Babalon is neither an ancient vision of gilded temples and debased splendour, nor is She the manifestation of the divine in the woman playing with Her own fire; yet She is both, for She is a great lurking depth, a vacuum of un-signification. It is in this Choronzonic form that we see Her now, and we begin to realise that we had called divine all that seemed clear, and light, and unified. Thus we have no understanding of divinity, and seek only and ever to leave our bodies, our bodies that are the sole sites of divinity in this world. Is not the mind a part of the body? Is it not the inner eye?

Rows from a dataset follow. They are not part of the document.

First-principles data

[PBEsol] HfZrCSi (space group P4/mmm): volume = 16 Å³/atom
[r²SCAN+SOC] (100)-oriented Zr8Au surface (space group I4/mmm), thickness t = 14.3 Å (remark: doubtful: it includes the strain energy of another functional's geometry): surface energy = 1.8 J/m2
[HSE12] (110)-oriented Ta4GaB surface (space group P4/mcc), thickness t = 8.5 Å (remark: doubtful): density of states within about 0.2 eV of the Fermi level = 0.579 states/eV per atom
[PBEsol] CoPt4 (space group I4/mmm), Fe dopant on a Co site, substitution level 1/5: density of states within about 0.4 eV of the Fermi level = 1.232 states/eV per atom, spin polarisation near the Fermi level = -12.02 %, net spin moment of the cell = 14.89 μB, largest spin moment on one atom = 3.024 μB
[HSE06] (010)-oriented YAsS surface (space group Pnma), thickness t = 7.5 Å: calculated band gap = 1.0 eV
[PBEsol] Ru2Ir2Co (space group R3m), (11-20) surface, 6.7 Å film: work function = 4.6 eV
[r²SCAN+D3(BJ)] ScPoBr (space group Pmmn), neutral Po-on-Br antisite defect, 24-atom supercell, referenced to the pure elements: formation energy = 2.7 eV
[PBEsol] (10-10)-oriented CoAl6Ge2 surface (space group P-62m), thickness t = 17.2 Å: surface energy = 0.9 J/m2
[r²SCAN+D3(BJ)+SOC] (101)-oriented NaPoSe2 surface (space group I41/amd), thickness t = 5.3 Å (remark: doubtful): work function = 4.6 eV
[LDA] D019 WIr3, Y dopant on a W site, 25% Y substitution: density of states within about 0.4 eV of the Fermi level = 0.472 states/eV per atom
[r2SCAN] (111)-oriented Ni8N surface (space group Fm-3m), thickness t = 4.1 Å: surface energy = 2.1 J/m2
[optB86b-vdW] Sc3SeS2 (space group Immm): calculated band gap = 0.0 eV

DFT results

r²SCAN run on V4GeC2 in R-3m finished: ρλ product along the least favorable axis = 20.0 ×10⁻¹⁶ Ω m², spin polarization of the current = -15 %
r²SCAN run on FeNi6Ag in P4/mmm finished: number of electrons in occupied 3d states per Fe atom = 6.6, occupied Fe 3d band center relative to the Fermi level = -3.54 eV, number of electrons in occupied 3d states per Ni atom = 8.8, occupied Ni 3d band center relative to the Fermi level = -2.07 eV, number of electrons in occupied 4d states per Ag atom = 9.8, occupied Ag 4d band center relative to the Fermi level = -5.46 eV
r²SCAN run on CaLaMg2Co in P4/mmm finished: d_NN(La–Co) = 2.48 angstrom, d_NN(Mg–Co) = 2.62 angstrom, d_NN(Ca–Mg) = 3.61 angstrom
r²SCAN run on FeCo4Ni4 in I4/mmm finished: Fe 3d PDOS at E_F (states/eV/Fe atom) = 0.56, Co 3d PDOS at E_F (states/eV/Co atom) = 0.92, Ni 3d PDOS at E_F (states/eV/Ni atom) = 0.91
r²SCAN run on CaCu2ZnSi in Imm2 finished: number of electrons in occupied 3d states per Cu atom = 9.8, occupied Cu 3d band center relative to the Fermi level = -3.20 eV, number of electrons in occupied 3d states per Zn atom = 10, occupied Zn 3d band center relative to the Fermi level = -7.51 eV, number of electrons in occupied 3p states per Si atom = 3.9, occupied Si 3p band center relative to the Fermi level = -2.92 eV
r2SCAN+U run on Ba7CuFe6F34 in C2/m finished: E_hull = 0.0 meV/atom, theoretical density = 4.58 g/cm³
r²SCAN run on CrZn8 in I4/mmm finished: imaginary part of the interband dielectric function at 0.5 eV = 55, imaginary part of the interband dielectric function at 0.75 eV = 53, imaginary part of the interband dielectric function at 1 eV = 60, imaginary part of the interband dielectric function at 1.25 eV = 53, imaginary part of the interband dielectric function at 1.5 eV = 42, imaginary part of the interband dielectric function at 2 eV = 25
r²SCAN run on ordered AgTe0.5Se1.5 in Immm finished: imaginary part of the interband dielectric function at 0.5 eV = 38, imaginary part of the interband dielectric function at 0.75 eV = 37, imaginary part of the interband dielectric function at 1 eV = 28, imaginary part of the interband dielectric function at 1.25 eV = 29, imaginary part of the interband dielectric function at 1.5 eV = 29, imaginary part of the interband dielectric function at 2 eV = 32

Calculated properties

[HSE06 hybrid DFT] FeInBaF6 in P3m1: largest local magnetic moment (spin contribution) = 4.250 Bohr magnetons
[r2SCAN meta-GGA] WMoSc2Mg2O8 in C2/m, +1.5% uniaxial strain along [010] (remark: not the ground state; doubtful: two programs disagree under PBEsol): largest local magnetic moment (spin contribution) = 1.569 Bohr magnetons, energy difference ΔE with respect to the unstrained lattice = 1.745 meV per atom
[HISS] CrCaOS in Cmc21: largest local magnetic moment (spin contribution) = 3.095 Bohr magnetons
[DFT (PBEsol)] HfMnF6 in Fm-3m: largest local magnetic moment (spin contribution) = 4.370 Bohr magnetons
[r2SCAN meta-GGA] VBa2O4 in I4/mmm, +3% biaxial strain in the (100) plane, other dimensions held: largest local magnetic moment (spin contribution) = 0.854 Bohr magnetons, energy difference ΔE with respect to the unstrained lattice = 17.12 meV per atom, mean in-plane normal stress in the tension-positive convention = 5.435 GPa
[HSE06 hybrid DFT] Eu2O2Se in P-3m1, -3% uniaxial strain along [11-20], other dimensions held: largest local magnetic moment (spin contribution) = 5.964 Bohr magnetons, energy difference ΔE with respect to the unstrained lattice = 9.840 meV per atom, uniaxial stress (tension positive) = -5.961 GPa
[DFT (PBEsol)] SnNiF6 in R-3, at 2.5 GPa: largest local magnetic moment (spin contribution) = 1.683 Bohr magnetons
[r²SCAN0] InCrCu2O4 in C2/m (remark: not the ground state): largest local magnetic moment (spin contribution) = 2.934 Bohr magnetons
[M05] wolframite-type MoNiO4 (remark: not the ground state): largest local magnetic moment (spin contribution) = 1.694 Bohr magnetons; vs measured: MoNiO4 (C2/m): ordered moment = 1.62 μB (for Ni, 1.5 K, neutron powder diffraction)
[HSE06 hybrid DFT] MoCs2OBr5 in I4mm: largest local magnetic moment (spin contribution) = 0.481 Bohr magnetons
[HSE06 hybrid DFT] CdMoF6 in R-3 (remark: doubtful: it relaxed to a cell whose proportions differ from the given one's by over 8%): largest local magnetic moment (spin contribution) = 1.289 Bohr magnetons
[DFT (PBEsol)] VGaF6 in R-3, +2.25% biaxial strain in the (0001) plane, other dimensions held: largest local magnetic moment (spin contribution) = 1.616 Bohr magnetons, energy difference ΔE with respect to the unstrained lattice = 2.048 meV per atom, mean in-plane normal stress in the tension-positive convention = 1.147 GPa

Calculated properties

DFT (r2SCAN) gives CsRbS [F-43m] an atomic volume of 42 Å³/atom. DFT (r2SCAN) predicts that Ac<sub>5</sub>Ge<sub>3</sub> [P6<sub>3</sub>/mcm] has an atomic volume of 35 Å³/atom. DFT (r2SCAN) predicts that Bi<sub>2</sub>ZnSr [I4/mmm] has an atomic volume of 30 Å³/atom. BEEF-vdW predicts that CdYb [Pm-3m] has an atomic volume of 28 Å³/atom. DFT (r2SCAN) predicts that LiCuAl5 [P4/mmm] has an atomic volume of 16 Å³/atom. DFT (r2SCAN) predicts that Sn<sub>2</sub>CaS<sub>3</sub> [P-3m1] has an atomic volume of 24 Å³/atom. DFT (PBEsol) predicts that ZnIr<sub>3</sub>Mg<sub>2</sub> [P6<sub>3</sub>/mmc] has an atomic volume of 16 Å³/atom. DFT (PBEsol) gives Pt<sub>2</sub>K [Pmma] an atomic volume of 23 Å³/atom. DFT (r2SCAN) predicts that Ag<sub>2</sub>Sr<sub>3</sub>O<sub>4</sub>Cl<sub>2</sub> [I4/mmm] has an atomic volume of 18 Å³/atom. DFT (r2SCAN) predicts that ZnRb<sub>4</sub>O<sub>3</sub> [P6<sub>3</sub>/mmc] has an atomic volume of 27 Å³/atom. DFT (r2SCAN) predicts that Ti<sub>2</sub>DyNaO<sub>6</sub> [R3] has an atomic volume of 11 Å³/atom. r2SCAN+rVV10 gives CdSnS3 [R-3] an atomic volume of 22 Å³/atom. DFT (r2SCAN) gives CuY<sub>2</sub>KO<sub>4</sub> [P-3m1] an atomic volume of 16 Å³/atom. DFT (r2SCAN) predicts that InCsO<sub>2</sub> [R-3m] has an atomic volume of 17 Å³/atom. DFT (r2SCAN) predicts that RbSbF6 [R-3] has an atomic volume of 16 Å³/atom. DFT (r2SCAN) gives SnSc<sub>2</sub>B<sub>2</sub> [R-3m] an atomic volume of 15 Å³/atom. r2SCAN+rVV10 predicts that Pt<sub>5</sub>Pr<sub>4</sub>Ba [Cmcm] has an atomic volume of 25 Å³/atom. DFT (r2SCAN) predicts that AuMgLi<sub>2</sub> [F-43m] has an atomic volume of 16 Å³/atom. When FeO (R-3m) is measured, the volume is 10.04 Å³/atom (12 K, diffraction). DFT (r2SCAN) gives FeO [P4/nmm] an atomic volume of 10 Å³/atom. Measurements on BaCO3 (Pnma) find a volume of 15.23 Å³/atom (diffraction). DFT (r2SCAN) gives BaCO3 [R32] an atomic volume of 17 Å³/atom. DFT (r2SCAN) gives Au<sub>4</sub>SrNa [F-43m] an atomic volume of 21 Å³/atom. DFT (r2SCAN) gives VCoP2 [P63/mmc] an atomic volume of 13 Å³/atom. DFT (r2SCAN) predicts that AuLu<sub>2</sub>N<sub>2</sub> [I4/mmm] has an atomic volume of 14 Å³/atom. DFT (r2SCAN) predicts that LaNi4Ga [P-6m2] has an atomic volume of 15 Å³/atom. DFT (r2SCAN) predicts that Al<sub>3</sub>BeMg<sub>3</sub>Si<sub>2</sub> [P-62m] has an atomic volume of 17 Å³/atom. vdW-DF3-opt2 predicts that AgLi<sub>4</sub>H<sub>3</sub> [P3m1] has an atomic volume of 10 Å³/atom. In the lab, CaC2 (P-1) shows a volume of 16.32 Å³/atom (diffraction). r2SCAN+rVV10 gives CaC<sub>2</sub> [Immm] an atomic volume of 10 Å³/atom. DFT (r2SCAN) predicts that HoCuAsF [P4/nmm] has an atomic volume of 15 Å³/atom. DFT (r2SCAN) predicts that Ga<sub>5</sub>IrTh<sub>3</sub> [P-62m] has an atomic volume of 22 Å³/atom. DFT (r2SCAN) predicts that LiGe<sub>2</sub>N<sub>3</sub> [Cmc2<sub>1</sub>] has an atomic volume of 11 Å³/atom. DFT (r2SCAN) predicts that Si4O5(PO4)2 [P-1] has an atomic volume of 14 Å³/atom. DFT (r2SCAN) predicts that TaZrTe<sub>6</sub> [P-1] has an atomic volume of 29 Å³/atom.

DFT results

Calculations on the decomposition of adsorbed Al(acac)(CH₃)₂ to adsorbed Al(CH₃)₂ and an adsorbed acetylacetonate ligand on the Al/Sc-terminated (111) surface of Al₃Sc (acac: acetylacetonate) with optB88-vdW//rev-vdW-DF2 (remark: the same calculation in rev-vdW-DF2 missed its lab check; an earlier saddle may be higher) yield an activation energy (Ea) relative to the adsorbed reactant state of 0.38 eV and a saddle-point energy with respect to the gaseous reactant of -1.26 eV. Calculations on tricarbonyl(2,3-dimethylbutadiene)ruthenium adsorbed on W(110), with half a layer of O in threefold hollows (2×1) (coverage 0.88 per nm², intact) with rev-vdW-DF2 (remark: not checked against measurements; at best metastable, as a reacted form is lower in r2SCAN+rVV10) yield an E_ads (negative for stable adsorption) of -1.43 eV. With optB88-vdW//rev-vdW-DF2, we obtain for the reaction Mo(OH)Cl4* → MoOCl4* + H* on Si-terminated hexagonal MoSi2(10-11) (remark: this method puts whole depositions too far uphill; the surface itself rearranges) a reaction energy with each species adsorbed separately of -0.48 eV. With DFT (PBEsol), we obtain for germanium at the phosphorus position in zinc-blende aluminum phosphide [F-43m, no. 216] (charge -1) a Ge–Al interatomic distance (4 closest Al neighbours) of 2.39 Å and a Ge–Al bond-stretching force constant (4 nearest Al neighbours) of 7.8 eV/Å². Calculations on chemical (antisite) disorder in AlCu [C2/m, no. 12] (long-range order parameter 0.50, where 1 is ordered and 0 random) with DFT (PBEsol) (remark: not fully relaxed) yield an rms displacement u_rms of atoms from their lattice sites of 0.34 Å and a largest principal strain against the perfect crystal at equal volume (in any cell, uncertain by up to 2 points) of 1.5 %. With HSE06 hybrid DFT, we obtain for interstitial Co in zinc-blende CdS [F-43m] (remark: a lower state may be missing; this method missed its lab check on levels) a FWHM at 300 K of the luminescence from hole capture by a centre of charge +1 of 0.42 eV. With ωB97M-V//ωB97X-D3(BJ), we obtain for the gas-phase dissociation ZnMe(CH2SiMe3)⁺ → Zn(CH2SiMe3) + CH3⁺ (remark: not checked against measurements) an energy change on dissociation at 0 K of 4.48 eV. Calculations on an aluminum interstitial in AlMo₃ [Pm-3n, no. 223] with DFT (PBEsol) (remark: the same calculation in r2SCAN missed its lab check on diffusion in compounds) yield a migration energy barrier of 0.18 eV and a diffusion activation energy Q, E_f + Em, stoichiometric composition at 300 °C of 7.26 eV. With r2SCAN meta-GGA, we obtain for an O atom (bonded to 2 In and 2 Zn; 3.98 Å from the defect) at an O vacancy holding two H (charge 0; as two H on metals; the missing O was bonded to 4 In; nearest metals In at 2.1 Å, In at 2.2 Å, In at 2.2 Å, In at 2.3 Å and Zn at 3.5 Å) in amorphous In-Zn oxide (In:Zn = 1:1) (remark: not checked against measurements; a learned potential made the glass; with the core hole its sign may differ) an initial-state ΔBE(O 1s) vs. the O mean in the defect-free film of 0.04 eV and an initial-state contribution to the O 1s binding energy shift, referenced to the same atom with no defect present of -0.08 eV. Calculations on the etch step (*N)2(*NH)Si(NH2) + HF(g) → (*N)2SiF(NH2)···*NH2 (HF adding across the Si-N back bond (to *NH), with a neighbouring group of the surface as the proton's relay) on β-Si3N4(0001) with 6.0 NH2 and 6.0 NH per nm² (1.50 nm² cell) with ωB97M-V//r²SCAN+rVV10 with a CCSD(T) cluster correction (remark: r2SCAN+rVV10 missed its lab check on barriers) yield an energy barrier from the adsorbed state of 1.39 eV, a TS energy relative to separated reactants of 0.75 eV and a reverse activation energy of 0.34 eV. With HSE06 (partly with r²SCAN force constants) + T-matrix and Boltzmann transport, we obtain for hydrogen at the oxygen position in wurtzite zinc oxide [P6₃mc, no. 186] (charge +1, no free-carrier scattering, 1e20 defects/cm³) (remark: the same calculation in r2SCAN missed its lab check on dopants that give free carriers; the defect's scattering is probably a little low; the longest shear waves are probably too slow; rough, as an atom is too loosely held to be harmonic) a mean phonon relaxation rate due to defect scattering at 0.5 THz of 0.11 ns⁻¹ and a mean phonon relaxation rate due to defect scattering at 1 THz of 49 ns⁻¹. With HSE06 hybrid DFT, we obtain for a complex of nitrogen at the oxygen position and nitrogen at the oxygen position in c-indium oxide (in its lowest form at each charge) (remark: not checked against measurements) a relaxation volume ΔV_rel of the +3 charge state, Fermi energy at the valence band edge of 14.4 Å^3 and a relaxation volume in charge state +3 with the Fermi level at the conduction band minimum of 32.2 Å^3. With ωB97M-V//ωB97X-D3(BJ), we obtain for gaseous Rh(MeCp)(C2H4)⁻ (anion of: (ethylene)(methylcyclopentadienyl)rhodium) a ground-state spin multiplicity (2S + 1) of 2. Calculations on gaseous ReS2 (name: rhenium disulfide) with ωB97M-V//ωB97X-D3(BJ) (remark: the doublet is spin-contaminated, so the true gap may differ much) yield an electronic energy of the doublet relative to the quartet of 0.33 eV. With r²SCAN+rVV10, we obtain for XeF2 adsorbed on fluorinated monoclinic HfO2(001), with 7.6 bridging F per nm² (coverage 0.95 per nm², intact) (remark: one of several forms of this termination; the surface is metastable, as it has a lower form; at best metastable, as a reacted form is lower in r2SCAN+rVV10) a length of the shortest adsorbate-to-surface F-Hf bond of 2.21 Å and a largest-magnitude change in Xe-F bond length on adsorption (signed) of 0.102 Å. Calculations on RP-phase Sr₃Ti₂O₇ with 2 Ca_Sr per 2 f.u. (lowest arrangement found, stress-free, space group Cc, the ideal Ruddlesden-Popper cell's axes a ≤ b) with DFT-LDA (remark: the same calculation in r2SCAN+rVV10 missed its lab check; the cell is polar, so this may be a frozen ferroelectric's response) yield an a-axis soft-mode frequency of 152 1/cm, a soft TO mode frequency for E ∥ b of 152 1/cm, a c-axis soft-mode frequency of 236 1/cm, a soft-mode dielectric strength normalised to the sum over all polar phonons (E ∥ a) of 0.11, a soft-mode fraction of the ionic dielectric constant along b of 0.11 and a proportion of the ionic dielectric response along c arising from the soft phonon of 0.11.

Babalon is not a reaction merely to the patriarchy; She is a reaction to the enlightenment, to the industrial revolution; She is the shadows of shadows that haunts the falsity of progress. Everything dies. Thus She is the mad woman in Rochester’s attic, the heroine’s monstrous double; She is all haunting things. She is Freud’s concept of the unheimlich, the uncanny quality of the unconscious dynamics that underlie and construct our subjectivity. Babalon is a thoroughly modern goddess, forged in the fire of a sexual liberation that failed to deliver all that it had promised. Hers is the laugh in the cold grey after the orgy. She is the Goddess of the single mum, the slut, the whore, of all the ways that sexual liberation kept us from being free. 

This Goddess that we seek, this Babalon, She is the secret centre of Christianity. She is the revelation that Kundry and the Grail Maiden are one and the same. She is the Christian fear of the woman, the Goddess who must be dark. She is an amalgamation, the reification of dark spaces and unsaid things. She is the Devil Woman, the Witch. Faced with our refusal to articulate the divine feminine She has slithered like a snake through culture. She is the cup of gnosis, an immense, unspoken power, coextensive with our very selves. Seek any of the byways of strange, forbidden thought and She will be there, for She waits in your mind. Babalon is a mode of interpretation. The cup of gnosis holds the force of our bodily experience, our bodily sacrifice. All this waits within Her, the cup that is Her womb, and She gives birth to Herself, a new daughter for a new age: the daughter who would kill the mother, as we would kill ourselves. All this is Babalon. She is Form itself, and the embodiment of all that has been unspoken. She is the Dark Mother, the Divine Feminine in all Her dualistic glory.

In the final analysis it is crucial to remember that Babalon does not exist. She is a re-creation, a conglomeration of empty space, the virtual restoration of the empty centre of the sacred mandala. Our Lady is no more, nor less, both different and the same, a chimera which changes with every approach, a ruby with innumerable facets, a room of dancing girls all fitted with veils. Yet she sits, static and saturnine, regal upon her throne. This Babalon; She is a thoroughly modern Goddess.